The Study Tour delegation comprised of nine representatives of Cambodia’s Ministry of Labour and Vocational Training (MoLVT), the Garment Manufacturers Association in Cambodia (GMAC), trade unions that represent workers in the garment sector, and Cambodia’s Arbitration Council. The Study Tour succeeded in supporting the delegation to develop a shared understanding of the comparative industrial relations context and systems in South Africa, its key achievements and challenges, lessons learned, and good practices that may be applicable in the context of industrial relations in the garment sector in Cambodia.


The Study Tour programme included first-hand exchange and interaction with representatives of key collective bargaining and industrial relations stakeholders in South Africa, and the opportunity for participants to observe and learn from illustrative and informative practices that may inform collective bargaining and industrial relations in Cambodia, particularly in respect of the garment sector. In particular, the Study Tour programme included a series of meetings with senior representatives of South Africa’s Department of Labour (DOL) and National Economic Development and Labour Council (NEDLAC), and a site-visit to the Commission for Conciliation Mediation and Arbitration (CCMA). The delegation also participated in a training workshop on sectoral-level collective bargaining focused on two comparative cases studies from South Africa: The National Bargaining Council for the Clothing Manufacturing Industry (NBCCMI) and the Bargaining Council for the Civil Engineering Industry (BCCEI).

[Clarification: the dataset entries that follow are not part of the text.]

MnRh5In4 (space group P4/mmm), (101) surface, 6.2 Å thick film; r²SCAN; density of states within about 0.2 eV of the Fermi level 0.471 states/eV per atom; spin polarisation near the Fermi level 16.45 %; largest spin moment on one atom 3.994 μB
Mg2Cd3Se2Te3 (space group I-4m2); r²SCAN; mean electron mass 0.16 electron masses
Ta2Cr (space group I4/mmm), (001) surface, 19.3 Å thick film; HSE (remark: doubtful: it includes the strain energy of another functional's geometry); surface energy 2.47 J/m²
Nb3Fe7CoAl (space group P3m1), neutral Va_Nb defect (next to 3 Al, 3 Co, 9 Fe and 1 Nb), 36-site supercell; MS-B86bl (remark: not the ground state); density of states within about 0.4 eV of the Fermi level 0.937 states/eV per atom; spin polarisation near the Fermi level -5.45 %; net spin moment of the cell 41.57 μB; largest spin moment on one atom 2.286 μB
Sc2InSe (space group R-3m), (11-20) surface, 5.4 Å thick film; r²SCAN; density of states within about 0.2 eV of the Fermi level 0.733 states/eV per atom
Mg3Ag3Zn2 (space group Immm), (100) surface, 8.3 Å film; HSEsol (remark: doubtful); density of states within about 0.2 eV of the Fermi level 0.226 states/eV per atom
ScIn3Ga2N6 (space group P3m1), neutral Sc_Ga defect (site 1 of 2), 36-site supercell; DD-r2SCANH; computed widest gap near the Fermi level 2.229 eV; computed gap between filled and empty levels 2.229 eV
Co5NiCu2 (space group Pmm2), Fe_Co defect (next to 8 Co and 4 Cu), sublattice concentration 1/20; r²SCAN; density of states within about 0.4 eV of the Fermi level 0.813 states/eV per atom; spin polarisation near the Fermi level -64.96 %; net spin moment of the cell 40.44 μB; largest spin moment on one atom 2.986 μB
SnGe7 (space group C2/m), Tl_Sn defect, sublattice concentration 1/4; GFN1-xTB (tight binding); density of states within about 0.4 eV of the Fermi level 0.146 states/eV per atom
WMoSi2 (space group P4mm), Ta_Mo defect, sublattice concentration 1/8; r2SCAN+rVV10; density of states within about 0.4 eV of the Fermi level 0.297 states/eV per atom
Zn2Ga3Al3 (space group Immm); SevenNet-0 (machine-learned potential); volume 16.9 Å³ per atom
plutonium monosilicide (PuSi) (space group Pnma), Ge_Si defect, dopant: Ge, 6.25%; GGA-PBEsol; density of states within about 0.4 eV of the Fermi level 2.734 states/eV per atom; spin polarisation near the Fermi level 81.94 %; net spin moment of the cell 92.02 μB; largest spin moment on one atom 4.949 μB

An evaluation conducted with the delegation indicated a high level of satisfaction amongst participants that the goals of the Study Tour had been successfully met. Participants agreed that the Study Tour had met their learning expectations, and delivered positive learning outcomes that contributed to a stronger shared understanding of comparative industrial relations and sectoral-level collective bargaining challenges and opportunities. The site visit to the CCMA, the opportunity to participate in a practical demonstration of an industrial dispute case management system, and the opportunity to observe a real life conciliation hearing were particularly appreciated by participants. Participants indicated that they were impressed by the degree of tripartite engagement and the level of independence of the relevant public institutions in South Africa. In addition, participants indicated that Study Tour had supported them to develop cross-institutional relationships with counterpart constituent host organizations in South Africa, and deepen positive working relationships with co-delegate constituents from Cambodia.

Next steps

All participants indicated that the Study Tour had provided beneficial support to their further engagements in Cambodia. Applying the learning outcomes of the Study Tour to the task of addressing current industrial relations challenges and opportunities Cambodia, the delegation identified the following priorities for future action: Transparent system of trade union registration; Independent representative trade unions that are accountable to their members; Credible and streamlined processes to verify trade union membership; Legal mechanisms to extend collective bargaining agreements; and the need to bolster compliance and enforcement.